Your task | Only the lines containing "System" belong in the answer; find them in the material below.

Available records |
Simulation summary

Formula  Symmetry  System  experimental value  Theory  Remark  Result
Hf4N  #221  [001] axis strained uniaxially by -2.25%  -  HSE06  -  average DOS within approximately ±0.2 eV of the Fermi level 0.770 states/eV per atom; strain energy 5.341 meV/atom; σ (uniaxial, tension positive) -4.245 GPa
SnSi4  #12  keeping the GeSi4 lattice  -  GGA-PBEsol  -  average DOS within approximately ±0.2 eV of the Fermi level 0.045 states/eV per atom
SnGe  #166  biaxial ε∥ = -2%, (0001) plane  -  GGA-PBEsol  -  average DOS within approximately ±0.2 eV of the Fermi level 0.189 states/eV per atom; average electron speed at the Fermi level 5.914 10⁵ m/s; strain energy 7.483 meV/atom; mean in-plane normal stress in the tension-positive convention -2.005 GPa
Ga2AlN2P  P3m1  +2% biaxial strain in the (11-20) plane  -  r²SCAN  -  average DOS within approximately ±0.2 eV of the Fermi level 0.059 states/eV per atom; orientationally averaged unscreened plasma frequency 1.750 eV; product of resistivity and electron mean free path, averaged over directions 101.0 10⁻¹⁶ Ω m²; strain energy 10.08 meV/atom; mean in-plane normal stress in the tension-positive convention 5.776 GPa
body-centered cubic vanadium  -  [111] axis strained uniaxially by -0.75%  -  r2SCAN+rVV10  doubtful: the average over energy may be far from the value at the Fermi level itself, and can even change the other way  average DOS within approximately ±0.2 eV of the Fermi level 1.671 states/eV per atom
PbGe  #8  -  -  HSE06  -  average DOS within approximately ±0.2 eV of the Fermi level 0.217 states/eV per atom
CdAgCu  I4mm  -  -  r²SCAN  -  average DOS within approximately ±0.2 eV of the Fermi level 0.261 states/eV per atom; average electron speed at the Fermi level 12.95 10⁵ m/s; orientationally averaged unscreened plasma frequency 9.066 eV; intraband plasma frequency ωp (E ∥ ab) 9.303 eV; bare c-axis plasma frequency ωp,c 8.575 eV; product of resistivity and electron mean free path, averaged over directions 8.251 10⁻¹⁶ Ω m²
AlB2-type chromium diboride  -  biaxial ε∥ = +1.5%, (11-20) plane  CrB2 (P6/mmm): ordered moment 0.5 μB (for Cr, in a cycloidal order, by neutron scattering, on a very thin sample)  SOGGA  -  average DOS within approximately ±0.2 eV of the Fermi level 0.877 states/eV per atom; average electron speed at the Fermi level 2.655 10⁵ m/s; spin polarization P close to the Fermi level 56.55 %; highest spin magnetic moment among all atomic sites 0.561 μB; strain energy 5.242 meV/atom; mean in-plane normal stress in the tension-positive convention 7.520 GPa
PdSbAs  #31  biaxial ε∥ = -0.8%, (001) plane  -  LDA  -  average DOS within approximately ±0.2 eV of the Fermi level 0.402 states/eV per atom; strain energy 1.807 meV/atom; mean in-plane normal stress in the tension-positive convention -1.713 GPa
dicalcium cuprate  #71  [100] axis strained uniaxially by -2%  -  HSE06  -  average DOS within approximately ±0.2 eV of the Fermi level 0.087 states/eV per atom; strain energy 2.903 meV/atom; σ (uniaxial, tension positive) -3.797 GPa
Rh2CuSi  #123  -  -  rev-vdW-DF2  -  average DOS within approximately ±0.2 eV of the Fermi level 0.413 states/eV per atom; average electron speed at the Fermi level 4.604 10⁵ m/s
NbNiCu2  #99  -  -  HSE06  -  average DOS within approximately ±0.2 eV of the Fermi level 0.460 states/eV per atom; average electron speed at the Fermi level 4.714 10⁵ m/s; polycrystalline shear modulus in the Voigt-Reuss-Hill approximation 54.69 GPa; Hill-averaged Young's modulus 147.1 GPa; elastic constant C11 222.5 GPa; elastic constant C12 122.8 GPa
First-principles data

- ScPoBr (space group Pmmn, No. 59), neutral Po_Br, cell size N_atoms = 24: optB88-vdW computed gap between filled and empty levels 0.000 eV
- 4H-Ge, S_Ge (site 1 of 2), sublattice concentration 1/32: rev-vdW-DF2 computed gap between filled and empty levels 0.000 eV
- orthorhombic MoO₃, Ge_Mo, Ge doping level: 25%: DSH computed gap between filled and empty levels 2.929 eV, net spin moment of the cell 2 μB, largest spin moment on one atom 0.889 μB
- Ga5Al2Sb7 (space group R3m), neutral Ga-on-Sb antisite (site 1 of 7), 42-atom cell: r2SCAN+rVV10 computed gap between filled and empty levels 0.000 eV
- Cd2Hg2SSe3 (space group P3m1): DFT (PBEsol) computed gap between filled and empty levels 0.000 eV
- cesium chromium telluride CsCrTe₂ (space group R3m, No. 160), neutral Cr_Te (site 1 of 2), cell size N_atoms = 28: hybrid DFT (HSE06) computed gap between filled and empty levels 0.447 eV, net spin moment of the cell 29 μB, largest spin moment on one atom 4.251 μB
- titanium platinum silicide TiPtSi (space group Pnma, No. 62): DFT (PBEsol) computed gap between filled and empty levels 0.000 eV
- ordered Sn₀.₂Si₀.₈ (space group Imma, No. 74), neutral V_Si (site 4 of 4), cell size N_atoms = 50: mBEEF computed gap between filled and empty levels 0.000 eV
- platinum palladium sulfide PtPdS₄ (space group P2₁/c, No. 14), neutral V_S (next to 2 Pd and 1 S), cell size N_atoms = 24: rVV10 computed gap between filled and empty levels 0.040 eV
- In2TeSe (space group P-3m1), neutral Xe interstitial, 32-atom cell: PBEsol+D3 computed gap between filled and empty levels 0.119 eV
- ruthenium gallium fluoride RuGaF₆ (space group R3̄, No. 148), neutral Ga_Ru, cell size N_atoms = 32: hybrid DFT (HSE06) computed gap between filled and empty levels 2.803 eV, net spin moment of the cell 3 μB, largest spin moment on one atom 0.746 μB
- copper vanadium oxide Cu₃V₂O₈ (space group P2₁/c, No. 14), Li_Cu (site 2 of 2), sublattice concentration 1/6: hybrid DFT (HSE06) (remark: not the ground state) computed gap between filled and empty levels 0.542 eV, net spin moment of the cell 4 μB, largest spin moment on one atom 0.736 μB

DFT results

1. SrAuZn2In (Imm2, no. 44): DFT (r2SCAN) 5p-projected electron count per In site in the occupied bands 3.1, mean energy of the filled indium 5p states measured from the Fermi level -2.66 eV
2. KTl3In2Br6 (C2/m): r2SCAN+rVV10 effective mass of holes at an angle of 2° to [10−1] 0.46 m0, m*_h (∥ [101]) 0.66 m0, m*_h,b 1.0 m0
3. RhAsS (Pca2_1, no. 29): DFT (r2SCAN) elastic tensor component C44 83.3 GPa, elastic tensor component C55 81.7 GPa, elastic tensor component C66 83.9 GPa
4. NbW2Ir3 (P4/mmm, no. 123): DFT (r2SCAN) 4d-projected electron count per Nb site in the occupied bands 4.2, mean energy of the filled niobium 4d states measured from the Fermi level -2.54 eV, 5d-projected electron count per W site in the occupied bands 4.9, mean energy of the filled tungsten 5d states measured from the Fermi level -3.25 eV, 5d-projected electron count per Ir site in the occupied bands 7.8, mean energy of the filled iridium 5d states measured from the Fermi level -3.49 eV
5. RaNbO3 (Pm-3m): DFT (r2SCAN) orbital-resolved DOS at E_F for Ra 6d (eV⁻¹ per Ra atom) 0.035, orbital-resolved DOS at E_F for Nb 4d (eV⁻¹ per Nb atom) 1.06, orbital-resolved DOS at E_F for O 2p (eV⁻¹ per O atom) 0.059
6. CaZn4 (I4/mmm, no. 139): DFT (r2SCAN) real dielectric function ε_1(633 nm) -17, imaginary part of the relative permittivity at 633 nm 12
7. BaAu2AlSe4 (I222): r2SCAN+rVV10 lightness (L*) 55, a* (CIELAB colour) -8, CIELAB yellow-blue coordinate b* -4, C* 9
8. Ni4PdPt4 (I4/mmm, no. 139): DFT (r2SCAN) site-resolved magnetic moment (Ni) 1.01 μ_B, site-resolved magnetic moment (Pd) 0.15 μ_B, site-resolved magnetic moment (Pt) 0.24 μ_B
At the GGA-PBEsol level, potassium indium selenide (KInSe2) [I-42d, No. 122] shows a volumetric mass density of 4.078 g cm⁻³, an average nearest-neighbor distance of 2.746 angstrom, an a of 7.506 angstrom, a unit-cell parameter c of 9.016 angstrom and an avg. NN distance at the K site (4 neighbors) of 3.236 angstrom.

At the PBE+D3(BJ) level, zirconium hafnium sulfide (ZrHfS4) [P-6m2, No. 187] shows a volumetric mass density of 5.129 g cm⁻³, an average nearest-neighbor distance of 2.567 angstrom, an a of 3.523 angstrom, a unit-cell parameter c of 11.99 angstrom and an avg. NN distance at the Hf site (6 neighbors) of 2.564 angstrom.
Simulation summary

Formula	Symmetry	System	experiment	Theory	Remark	Result
SnPbSTe	C2/m	-	-	HSE	-	calculated minimum vertical band gap 0.390 eV
SrCaMgSe3	C2/c	-	-	HSE	-	calculated minimum vertical band gap 3.171 eV
chalcopyrite cadmium germanium diphosphide	-	-	band gap = 1.72 eV (chalcopyrite)	DD-RSH-CAM	-	calculated minimum vertical band gap 1.641 eV
HfKF5	Immm	-	-	DFT-LDA	-	calculated minimum vertical band gap 6.731 eV
boron monophosphide (BP)	P-6m2	-3% axial strain in the [1-100] direction	BP (F-43m): smallest direct gap = 4.25 eV (film, photo- and electroreflectance)	HISS	-	calculated minimum vertical band gap 1.400 eV
Ru4GeSi3	R3	under 8 GPa	-	TASK	-	calculated minimum vertical band gap 0.384 eV
BaIn2Cl2Br2	C2/m	-	-	HSE	-	calculated minimum vertical band gap 3.367 eV
zinc telluride (ZnTe)	P6_3mc	-	ZnTe (sphalerite, F-43m): band gap = 2.2 eV	GGA-PBEsol	-	calculated minimum vertical band gap 1.243 eV
Mg2CdZn2O5	R-3m	-0.75% uniaxial strain along [1-100]	-	HSE	-	calculated minimum vertical band gap 3.165 eV
ZnCN2	I-42d	-	-	HSE	-	calculated minimum vertical band gap 5.312 eV
Zn2HgSeTe2	Imm2	+1% axial strain in the [010] direction	-	HSE	-	calculated minimum vertical band gap 1.031 eV; energy relative to the unstrained structure 0.532 meV per atom; uniaxial stress (tension positive) 0.585 GPa
orthorhombic barium silicide	-	+1.5% axial strain along [001] at fixed cross-section	BaSi2 (Pnma): smallest direct gap = 1.39 eV (film, 500 nm, 295 K, direct absorption edge from photocurrent spectrum)	HSE	-	calculated minimum vertical band gap 1.513 eV
Ba6Se3TeS2	C2/m	(001) plane strained biaxially by -3%, remaining dimensions unchanged	-	HSE	-	calculated minimum vertical band gap 2.492 eV
MgCd2ZnO4	R3m	+3.6% shear strain between [0001] and [11-20]	-	TM	-	calculated minimum vertical band gap 0.158 eV
ZnSe	P42/mnm	-	ZnSe (F-43m): band gap = 2.6 eV (0 K)	HSE	-	calculated minimum vertical band gap 2.547 eV
AsSAt	P2_1/m	-	-	HLE16	-	calculated minimum vertical band gap 1.462 eV
PbGeCl2I2	P-1	lattice fixed to that of SnPbCl2I2	-	r2SCAN+rVV10	-	calculated minimum vertical band gap 2.880 eV
AlNbO4	I41md	-	-	HSE	-	calculated minimum vertical band gap 3.758 eV
beryllium selenide (BeSe)	P6_3/mmc	-	BeSe (zincblende, F-43m): smallest direct gap = 5.5 eV (direct gap at zone centre)	M11	-	calculated minimum vertical band gap 7.533 eV
CdMg2O3	P-3m1	-	-	revM11	-	calculated minimum vertical band gap 9.673 eV
Pb2F2ClBr	P4mm	-	-	M11	-	calculated minimum vertical band gap 9.023 eV
Hg3MgSeTe3	R3m	lattice fixed to that of CdHg3SeTe3	-	GGA-PBEsol	doubtful: the gap is so narrow that the bands may be crossed or inverted	calculated minimum vertical band gap 0.023 eV
calcium metagermanate perovskite	Pnma	biaxial ε_∥ = -1.5%, (100) plane	-	evGW0@PBEsol	-	calculated minimum vertical band gap 4.788 eV
BaScLiSSe2	Cmcm	+2% biaxial strain in the (100) plane, other dimensions held	-	GW (G0W0@r2SCAN)	-	calculated minimum vertical band gap 2.931 eV
lanthanum sesquioxide (La2O3)	R-3c	-	La2O3 (C-form, Ia-3): optical gap = 5.6 eV (film, onset of strong absorption, UV absorption edge)	r²SCAN	-	calculated minimum vertical band gap 4.507 eV
gallium(III) antimonide (GaSb)	P4_2/mnm	-	GaSb (zincblende, F-43m): band gap = 0.81 eV (4 K)	GGA-PBEsol	doubtful: the gap is so narrow that the bands may be crossed or inverted	calculated minimum vertical band gap 0.070 eV
Al2SrBa2As4	C2/m	-	-	sX-LDA	-	calculated minimum vertical band gap 0.582 eV
Bi2Sr2O2Te3	C2/m	-	-	HISS	-	calculated minimum vertical band gap 1.796 eV
In4CdP4Se	R3m	-	-	DD-r2SCANH+SOC	-	calculated minimum vertical band gap 1.317 eV
Be2Li3NaS4	Cm	under 8 GPa	-	r²SCAN	-	calculated minimum vertical band gap 4.718 eV
Cu2CdSiSe4	Pmn21	+2% uniaxial strain along [100]	-	mBEEF	-	calculated minimum vertical band gap 0.879 eV
LiZnP	F-43m	at 9 GPa	-	ωB97X	-	calculated minimum vertical band gap 7.894 eV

DFT results

1. Pd3S2 in R32, (10-11) surface, 13.1 Å film: r²SCAN+SOC mean density of states in a window of roughly ±0.2 eV centred on EF 0.416 states/eV per atom
2. Pb₃Sn₃SeTe₅ in P2/m, (110) face, 7.7-Å-thick slab: PBEsol calculated smallest direct gap 0.651 eV
3. PdTl₂F₆ (palladium thallium fluoride) in P3̄m1, (101̄1) face, 10.4-Å-thick slab: HLE16 IP 9.45 eV
4. CrNi₂ intermetallic in I4/mmm, (001) face, 10.7-Å-thick slab: BLYP (remark: doubtful: it includes the strain energy of another functional's geometry) surface energy γ 1.58 J/m²
5. Ta2Mn in I4/mmm, (001) surface, 9.7 Å film: r²SCAN+rVV10 work function Φ 4.46 eV
6. Ba2TbNbO6 in I4/m, (100) surface, 11.9 Å film: r²SCAN largest single-site spin moment (m_max) 5.860 μB
7. TaV₅W₆ intermetallic in Immm, (001) face, 6.5-Å-thick slab: r²SCAN surface energy γ 3.29 J/m²
8. La₈AgCu₂ intermetallic in C2/m: PET-MAD-S 1.6 (machine-learned potential) E_form -0.07 eV per atom
9. BaCoAuP (barium cobalt gold phosphide) in P4/nmm: LDA (remark: doubtful: it includes the strain energy of another functional's geometry) E_form -0.81 eV per atom
10. Ni₄Cu₃Al intermetallic in I4/mmm, (100) face, 3.6-Å-thick slab: N12 (remark: doubtful: it includes the strain energy of another functional's geometry) surface energy γ 2.03 J/m²
11. LaMnNP in P4/nmm: r²SCAN mean density of states in a window of roughly ±0.4 eV centred on EF 0.186 states/eV per atom, spin polarisation in the vicinity of the Fermi level 12.03 %, largest single-site spin moment (m_max) 1.969 μB
12. Ca₃Mg₄Sc intermetallic in P4/mmm, sodium atom occupying a calcium lattice site (next to 5 Ca, 8 Mg and 1 Sc), 1 out of 12: PBEsol cell length a 3.732 Å, c-axis lattice parameter 16.11 Å, average bond length at the dopant site (14 nearest neighbors) 3.544 Å, ΔV_atom/V_atom -0.349 %
13. A15 Mo₃Ge: PBEsol mean density of states in a window of roughly ±0.4 eV centred on EF 0.508 states/eV per atom
14. K2HgSnSe4 in I-42m, Au substituting for Hg, 1 in 4: PBEsol net spin magnetisation per cell 1 μB, largest single-site spin moment (m_max) 0.228 μB
15. Ni₆In₂C (nickel indium carbide) in P4/mmm, chlorine atom occupying a carbon lattice site, 1 out of 4: PET-OMat-S (machine-learned potential) substitution energy E_sub 1.33 eV
16. ScBi₃Sb₂Te₉ in P3m1, tin atom occupying a bismuth lattice site (site 3 of 3), 1 out of 9: r²SCAN+D3(BJ) substitution energy E_sub 0.15 eV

DFT results

An ultrathin sheet of ordered W₀.₅Mo₀.₅Se₂ (space group Pmma) (2-layer slab) was studied in MACE-MPA-0+D3(BJ) (machine-learned potential), where its cleavage energy equals 0.51 J/m2.

Within PBE+D3, a (0 1 0) slab of ordered Ga₁.₅Al₀.₅S₃ (space group Cm) (t_film = 3.7 Å) (remark: doubtful: it includes the strain energy of another functional's geometry) is found to have a specific surface energy of 0.48 J/m2.

The (10-10) surface of ScRuGe (space group P-62m) (11.9 Å film) was studied in r2SCAN meta-GGA, where its D(E) averaged from about 0.2 eV below to about 0.2 eV above EF equals 0.511 states/eV per atom.

A (112̄0) slab of InAl₂N₃ (space group P3m1) (t_film = 9.8 Å) was studied in PBEsol+D3(BJ), where its CBM depth below vacuum equals 4.17 eV.

Within MACE-MPA-0 (machine-learned potential), Li₃AlGa₂O₆ (space group C2/m) is found to have a speed of sound (shear waves, polycrystal) of 4.443 km s⁻¹ and an elastic-constant Debye temperature TD of 709.6 K.

Within PET-OMAD-S (machine-learned potential), the (100) surface of ZrSiTe (space group P4/nmm) (20.4 Å film) is found to have a specific surface energy of 1.48 J/m2.

Within DFT-LDA, Ga_Si in Ge₂SiC (space group R3m) (1 out of 7) is found to have a cell parameter a of 3.508 Å, a unit-cell edge length c of 18.05 Å, a doped-site bond distance d_avg, averaged over the 4 nearest neighbours of 2.315 Å and a relative change in volume per atom of -0.316 %.

The (001) surface of PdAg2 (space group Immm) (4.3 Å film) was studied in revPBE, where its work function equals 4.28 eV.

Computed values

compound	space group	theory	D(E) averaged from about 0.4 eV below to about 0.4 eV above E$_F$ [states/eV per atom]
CrRu2	Pnma	r2SCAN	0.827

## PbZn3Te4 (P3m1)
r2SCAN+D3(BJ) results
calculated band gap: 1.00 eV

## K2PtSeS (Pmmm), -0.8% biaxial strain in the (001) plane
PBE0@PBE results
calculated band gap: 2.78 eV

## Ti₂Ta₂NbRu₅ (P4/mmm)
PBEsol results
calculated band gap: 0.00 eV

## HfZr₂SiO₈ (Pmmm)
PBE results
calculated band gap: 1.66 eV

## Ag2NiAl (P3m1), at 2.5 GPa
BLYP results
calculated band gap: 0.00 eV

## AgF2H (R-3m)
PBE results
calculated band gap: 1.69 eV

## LaZn₂ (P6/mmm), +0.75% shear strain between [1-100] and [0001]
WC results
calculated band gap: 0.00 eV

## Co2Ti2SiGe (P-6m2), on the lattice of Co2Ni2SiGe
PBEsol results
calculated band gap: 0.00 eV

## HfSSe (P3m1), -3.6% biaxial strain in the (0001) plane
WC results
calculated band gap: 0.00 eV

## TaVO₅ (P2/m)
HSE06 results
calculated band gap: 2.10 eV

## Al₂TaNbO₈ (Pnc2)
HSE06@PBE results
calculated band gap: 4.95 eV

## WMo₃S₈ (P6̄m2)
HSEsol results
calculated band gap: 1.35 eV

## stishovite (SiO2) (P42/mnm)
PBE0@PBE results
calculated band gap: 8.26 eV
observed: optical gap = 8.75 eV (single crystal, 290 K, optical absorption threshold)

## GaN
GW (G₀W₀@PBE) results
calculated band gap: 3.13 eV
observed: band gap = 3.44 eV (wurtzite, 300 K)

## Sn2S3Se (Pmc21), -2% uniaxial strain along [010]
HSE06@PBE results
calculated band gap: 1.43 eV

## TiSnS₄ (Imma), at 4 GPa
LAK results
calculated band gap: 0.47 eV

## Cd6SeTe5 (Cm), on the lattice of Hg6SeTe5
HSEsol results
calculated band gap: 1.29 eV

## In₂PAs (P4̄m2), +1% uniaxial strain along [001]
LDA results
calculated band gap: 0.00 eV

## Cd₂SSe (Pmc2₁)
HSE06@PBE results
calculated band gap: 1.66 eV

## TlLuS2 (R-3m), +2% uniaxial strain along [0001]
PBE results
calculated band gap: 1.16 eV

## SnSi₃ (Fmm2), +3% uniaxial strain along [001]
PBE results
calculated band gap: 0.00 eV

## WTe₂ (R3m)
GW (G₀W₀@PBE) results
calculated band gap: 1.15 eV
observed: WTe2 (1T' monolayer, Pmn21): band gap = 0.06 eV (monolayer, film, doped, ARPES)

## HfTiO₄ (I4̄m2), at 5 GPa
PBE results
calculated band gap: 2.23 eV
observed: HfTiO4 (orthorhombic, Pbcn): optical gap = 3.42 eV (film, annealed, indirect allowed transition, XPS Hf:Ti 0.38:0.62, optical absorption)

## ZrVSe3Te, sheet
HSE06 results
calculated band gap: 0.00 eV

{"formula": "Zr5Te4", "sg": "I4/m, No. 87", "case": "Ti_Zr (7-fold site), on 1 of 15 sublattice sites", "xc": "DFT (PBEsol)", "ΔE_sub [eV]": 0.47}
{"formula": "Y5Si3", "sg": "P63/mcm, No. 193", "case": "Na_Y (15-fold site), on 1 of 20 sublattice sites", "xc": "r2SCAN meta-GGA", "ΔE_sub [eV]": 1.74}
{"formula": "Cr2MnPd9", "sg": "P4/mmm, No. 123", "case": "Cu_Pd (site 3 of 4), on 1 of 36 sublattice sites", "xc": "DFT (PBEsol)", "ΔE_sub [eV]": 0.03}
{"formula": "TiNbFe4", "sg": "F-43m, No. 216", "case": "Cu_Fe, on 1 of 16 sublattice sites", "xc": "DFT (PBEsol)", "ΔE_sub [eV]": 0.60}
{"formula": "Zr2PdNi3Al2", "sg": "P3m1, No. 156", "case": "Sn_Al (next to 3 Ni and 3 Pd), on 1 of 8 sublattice sites", "xc": "r2SCAN meta-GGA", "ΔE_sub [eV]": 0.54}
{"formula": "Mg2Cd2ZnS5", "sg": "Cm, No. 8", "case": "Cu_Zn, on 1 of 5 sublattice sites", "xc": "DFT-LDA", "remark": "doubtful: it includes the strain energy of another functional's geometry", "ΔE_sub [eV]": 2.08}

Task result |
Formula  Symmetry  System  experimental value  Theory  Remark  Result
Formula	Symmetry	System	experiment	Theory	Remark	Result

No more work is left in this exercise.